The two entrepreneurs persuaded the railway company to change the name of the station to West Kensington and built over 1,200 homes here but depressed market conditions in the 1880s brought the process to a halt, leaving vacant lots and unoccupied properties. The absence of access routes across the two railway lines was another drawback and the West Kensington Estate Company went under in 1885.
The district’s rapid recovery was led by its popularity with artists (like Edward Burne-Jones and John Tenniel) and writers (like H Rider Haggard). In 1888–9 the architect James MacLaren built a studio house on Avonmore Road for the society portrait sculptor Henry Pinker. The house is now grade II* listed.
From the early years of the 20th century, West Kensington’s desirability (especially north of Talgarth Road) reached such a peak that developers squeezed in more buyers by building mansion blocks, sometimes in place of existing rows of houses.
Fulham council demolished Mornington Lodge in the process of putting up some flats in the 1920s. With the opening of the West Cromwell Road in 1942 access was at last improved, although at the expense of some Gibbs and Flew houses.

St Mary’s church was completely destroyed by a flying bomb in June 1944. Its replacement was consecrated in January 1961. The council built extensively but not prettily in the southern part of the district in the decades after the Second World War, culminating in the West Kensington estate of the early 1970s, which is shown in the photograph on the right.
On the east side of the district, William Whiteley’s former furniture depositories now form the nucleus of a business park called Kensington Village.
West Kensington is a densely built-up area with very few open spaces. A small bipartite park at the northern end of North End Road is named in honour of Marcus Garvey, ‘Jamaica’s first national hero’, who spent his latter years living in this locality.
The area’s slightly seedy post-war reputation has receded (but not entirely disappeared) in recent times with the arrival of a stream of young professionals. More than half the residents of the North End ward have a degree and a similar proportion are single.

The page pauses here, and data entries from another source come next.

| Formula | Theory | Remark | Work of separation [J/m²] |
|---|---|---|---|
| Al(111) on a rock salt-structured NaCl(110) substrate | ML-r2SCAN+rVV10 | this method failed a lab check | 0.32 |
| K(110) on an Al-terminated 211 MAX-structured V2AlC(0001) substrate | ML-r2SCAN+rVV10 | this method failed a lab check | 0.87 |
| Ag(001) on a Mg-terminated cubic perovskite-structured KMgF3(001) substrate | ML-r2SCAN+rVV10 | this method failed a lab check | 0.47 |
| CuPd(110) on a TiSi2(001) (C54 type) substrate | ML-r2SCAN+rVV10 | this method failed a lab check | 3.85 |
| W(110) on a rhombohedral MoB2-structured MoB2(01−12) substrate | ML-r2SCAN+rVV10 | this method failed a lab check | 4.64 |
| Li(110) on a rhombohedral perovskite-structured LaAlO3(11−20) substrate | ML-r2SCAN+rVV10 | this method failed a lab check | 1.26 |
| Sb(0001) on a Hf-terminated orthorhombic perovskite-structured SrHfO3(101) substrate | ML-r2SCAN+rVV10 | this method failed a lab check | 0.44 |
| Rh(001) on a ruthenium diboride-structured OsB2(110) substrate | ML-r2SCAN+rVV10 | this method failed a lab check | 4.89 |
| Pb(001) on a wolframite-structured ZnWO4(010) substrate | ML-r2SCAN+rVV10 | this method failed a lab check | 0.39 |
| Tl(0001) on a trigonal boria-structured B2O3(01−11) substrate | ML-r2SCAN+rVV10 | this method failed a lab check | 0.23 |
| Ca(001) on TaN(10−11) (ε-TaN structure) | ML-r2SCAN+rVV10 | this method failed a lab check | 2.16 |
| Pd(111) on a β-NaFeO2-structured LiGaO2(010) substrate | ML-r2SCAN+rVV10 | this method failed a lab check | 1.43 |
| Tl(0001) on an α-MoB-structured MoB(110) substrate | ML-r2SCAN+rVV10 | this method failed a lab check | 1.54 |
| Pb(001) on Nb-ended NbB2(0001) (aluminium diboride structure) | ML-r2SCAN+rVV10 | this method failed a lab check | 2.64 |
| In(101) on LaInO3(010) (orthorhombic perovskite structure) | ML-r2SCAN+rVV10 | this method failed a lab check | 1.86 |
| CuZn(110) on a rock salt-structured NaCl(110) substrate | ML-r2SCAN+rVV10 | this method failed a lab check | 0.42 |
| CuZn(110) on a β-NaFeO2-structured LiGaO2(100) substrate | ML-r2SCAN+rVV10 | this method failed a lab check | 1.58 |
| Cu3Au(111) on S-ended Ti2SC(0001) (211 MAX structure) | ML-r2SCAN+rVV10 | this method failed a lab check | 1.73 |
| NiAl(110) on ZrSiO4(101) (zircon structure) | ML-r2SCAN+rVV10 | this method failed a lab check | 1.28 |
| Fe(110) on a CrB-structured NbB(111) substrate | ML-r2SCAN+rVV10 | this method failed a lab check | 4.60 |
| CuZn(110) on a zircon-structured HfSiO4(101) substrate | ML-r2SCAN+rVV10 | this method failed a lab check | 1.11 |
| Cr(110) on a Ga2O3(11−20) (corundum type) substrate | ML-r2SCAN+rVV10 | this method failed a lab check | 2.81 |
| TiN(001) on a ZrO2(101) (tetragonal zirconia type) substrate | ML-r2SCAN+rVV10 | this method failed a lab check | 1.45 |
| TiN(001) on Mg2SiO4(100) (olivine structure) | ML-r2SCAN+rVV10 | this method failed a lab check | 1.13 |
| Ni(111) on a cubic perovskite-structured SrVO3(110) substrate | ML-r2SCAN+rVV10 | this method failed a lab check | 1.45 |
| K(110) on ZnAl2O4(001) (spinel structure) | ML-r2SCAN+rVV10 | this method failed a lab check | 0.51 |
| TiAl(101) on ThO2(110) (fluorite structure) | ML-r2SCAN+rVV10 | this method failed a lab check | 1.37 |
| Mo(110) on N-ended TaN(11−21) (ε-TaN structure) | ML-r2SCAN+rVV10 | this method failed a lab check | 3.92 |
| Pt(001) on a β-NaFeO2-structured MgSiN2(010) substrate | ML-r2SCAN+rVV10 | this method failed a lab check | 2.33 |
| TiAl(101) on a spinel-structured MgGa2O4(001) substrate | ML-r2SCAN+rVV10 | this method failed a lab check | 1.31 |
| Cu3Au(111) on PbF2(110) (fluorite structure) | ML-r2SCAN+rVV10 | this method failed a lab check | 0.53 |
| Ag(001) on Al2SiO5(101) (andalusite structure) | ML-r2SCAN+rVV10 | this method failed a lab check | 0.60 |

The definition of the West Kensington area has contracted over the last century, in part because Fulham has shed its downmarket image, but many residents of the streets branching off the North End Road are still keen on the Kensington cachet.
Scottish residents of West Kensington have included Whisky Galore author Compton Mackenzie, who lived on Avonmore Road as a child, and Renton and Sick Boy, who stayed in a Talgarth Road flat in the 1996 film Trainspotting.
Now a ‘sports pub’, North End Road’s Famous Three Kings was somewhat more famous in the late 1970s as the Nashville Rooms, a pioneering venue for budding punk rock and new wave bands.